Inflation and the labour market: Are they trending in the right direction?

The latest figures were released yesterday

Inflation and the labour market: Are they trending in the right direction?

The Bank of Canada will be keeping a close eye on the national statistics agency’s upcoming report on annual inflation, due to arrive this morning.

Statistics Canada’s monthly update, which tracks year-over-year price growth across a range of key areas, has been trending in the right direction for the central bank in recent months – although inflation remains significantly above the Bank’s target rate of 2%.

Surging price growth over the past year has prompted the Bank to introduce a series of rate increases starting last March in an effort to put the brakes on the economy and cool consumer spending.

The strategy has proven largely effective, with inflation having fallen by almost 4% at last reading compared with the 39-year high it reached last summer – but the continued resilience of the labour market could be an indication that the economy is still operating at a brisker clip than the Bank envisaged.

Over 41,000 jobs were added to the Canadian economy in April, more than double the figure anticipated by market observers polled by Bloomberg in the buildup to the announcement.

 That’s potentially significant because the central bank has made clear in recent interest rate announcements that while it’s ready to hold rates where they are for now, it’s also prepared to hike further if economic trends don’t pan out as expected.

Is the labour market presenting a problem for the Bank of Canada?

The labour markets in Canada and the United States have proven “frustratingly resilient, in some ways” and much more robust than many expected in the face of recent monetary policy tightening, according to a leading economist.

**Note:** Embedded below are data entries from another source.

Computed values

optB88-vdW run on AlCl3 (R-3), two-dimensional (2D) nanosheet, 2 layers (remark: doubtful) finished: conduction-band effective mass = 1.30 m₀
DFT-PBEsol run on InGaAl4P6 (P1) (remark: doubtful) finished: conduction-band effective mass = 0.33 m₀
DFT-PBEsol run on Sr2CuAsO (P2_1/m) finished: conduction-band effective mass = 0.78 m₀
vdW-DF3-opt1 run on Al2InGaP3Sb (Amm2) finished: conduction-band effective mass = 0.15 m₀
hybrid DFT (HSE06) run on SiSb2Te4 (R-3m) finished: conduction-band effective mass = 0.09 m₀
r2SCAN+rVV10 run on Cu2MoSe4 (I-42m), two-dimensional (2D) nanosheet, 1 layer finished: conduction-band effective mass = 1.10 m₀
MS-PBEl run on Ba2Sr2HfTiS8 (Amm2) (remark: doubtful) finished: conduction-band effective mass = 0.27 m₀
DFT (r2SCAN) run on Y3As2PO12 (C222) finished: conduction-band effective mass = 0.67 m₀
HSE06+D3(BJ) run on In8Te2Se3S3 (Cm), two-dimensional (2D) nanosheet, 2 layers finished: conduction-band effective mass = 0.19 m₀
DFT (LDA) run on YAgTeS (Cmm2) finished: conduction-band effective mass = 0.37 m₀
hybrid DFT (HSE06) run on PdSeO3 (C2/m), sheet, 3 layers finished: conduction-band effective mass = 0.96 m₀
DFT (LDA) run on BeCdSi2P4 (I-4) finished: conduction-band effective mass = 0.33 m₀
DFT-PBEsol run on BaInAlTe4 (P4/nbm) finished: conduction-band effective mass = 0.22 m₀
SOGGA run on Pb5S3Te2 (R-3m) (remark: doubtful) finished: conduction-band effective mass = 0.13 m₀
DFT (LDA) run on HgZn2S3 (P2_1) finished: conduction-band effective mass = 0.09 m₀
DFT-PBEsol run on Hf3ZrN4O2 (Amm2) (remark: doubtful: it relaxed to a cell whose proportions differ from the given one's by over 8%) finished: conduction-band effective mass = 0.31 m₀
DFT-PBEsol run on Rb2SrZn2Se4 (C2/m) finished: conduction-band effective mass = 0.21 m₀
r2SCAN+rVV10 run on Li2AgAsS4 (I-42m) finished: conduction-band effective mass = 0.60 m₀
DFT (r2SCAN) run on Na3Sr3As2Sb (P-62m) finished: conduction-band effective mass = 0.19 m₀
WC run on LiCu2TaSe2S2 (P2) (remark: doubtful) finished: conduction-band effective mass = 1.00 m₀
DFT-PBEsol run on Ba2Sc2O2Te3 (C2/m) finished: conduction-band effective mass = 0.48 m₀
r2SCAN+D3(BJ) run on ZnTe (R-3m), two-dimensional (2D) nanosheet, 3 layers finished: conduction-band effective mass = 0.11 m₀
r2SCAN+D3(BJ) run on ScSiSe3 (R-3) finished: conduction-band effective mass = 0.90 m₀
DFT-PBEsol run on SiC3N4 (Pm) finished: conduction-band effective mass = 0.75 m₀
DFT (r2SCAN) run on Mg2AgInSe4 (Cm) finished: conduction-band effective mass = 0.15 m₀
rVV10 run on PdTeO3 (P2_1/m), two-dimensional (2D) nanosheet, 2 layers finished: conduction-band effective mass = 1.39 m₀
N12 run on Cs2PtF4Cl2 (I4/mmm) finished: conduction-band effective mass = 1.35 m₀
DFT (LDA) run on HfSn2S3Se3 (R3) finished: conduction-band effective mass = 0.46 m₀
DFT-PBEsol run on K5AuCl4 (C2/m) (remark: doubtful) finished: conduction-band effective mass = 0.84 m₀
DFT (r2SCAN) run on Ba5SrSO5 (Cm) finished: conduction-band effective mass = 0.55 m₀
DFT-PBEsol run on Al2PAs (I-42d) (remark: doubtful) finished: conduction-band effective mass = 0.31 m₀
hybrid DFT (HSE06) run on BaAs2Te2Se6 (P-1) finished: conduction-band effective mass = 0.70 m₀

Ryan Berlin, director of intelligence and senior economist at real estate company rennie, told Canadian Mortgage Professional that with unemployment remaining near record lows in Canada, annual wage growth had been slightly higher than normal.

“Canada’s unemployment rate has been a flat 5.0% since December, which is a historical low, and so that seems to be the floor for unemployment in Canada. It’s staying there for the time being and it’s translated a little bit into wages,” he said.

“I think year-over-year increases in wages, looking at around 4%, [are] definitely higher than what you would see in a lower inflation environment when you see wages increasing by 2.5% to 3%.”

While higher wages are not having a huge effect on inflation, the still-strong labour market is complicating things “to an extent,” Berlin said, with the Bank of Canada hoping to see further softening and a hiring slump.

“I think that’s what they’re looking for – to assure themselves that we’ve hit a terminal rate, that interest rates don’t need to go higher and we can eventually start talking bout them coming lower,” he said.

The Bank has said in statements accompanying its recent rate decisions that it expects the overall inflation rate to have fallen to 3% by the middle of this year before returning to its 2% target rate in 2024.

Is a rate hike – or a rate cut – on the way in Canada?

As for the question of what trajectory the Bank will take on interest rates in the coming months? Berlin said rate cuts are certainly in the cards, although not imminent.

“This is what we know: This is not an equilibrium, or neutral interest rate, that [the Bank of Canada] has adopted,” he said. “So the question is: How do you come down from here? There’s nothing I see that would accelerate inflation at this point, so unless core inflation becomes extremely sticky and doesn’t budge from 4-5%, I’d be surprised if there’s a rate hike.”

There are plenty of economic headwinds that could still influence the Bank’s rate path, not least in the mortgage market with many borrowers set to renew on much higher interest rates than those that prevailed when they took out their mortgage in the first place.

While Berlin emphasized that nothing is certain, he said there could be room for some downward movement on rates before the end of 2023.

“I still think there’s scope for a bit of a climbdown towards the end of the year for the central bank,” he said. “But this is the big asterisk: everything is just being guided by the data, and this dynamic of a data point being released: What does it mean? Where does it fit in?

“That’s where we’re at right now. We’re just one foot in front of the other, staring down at our toes.”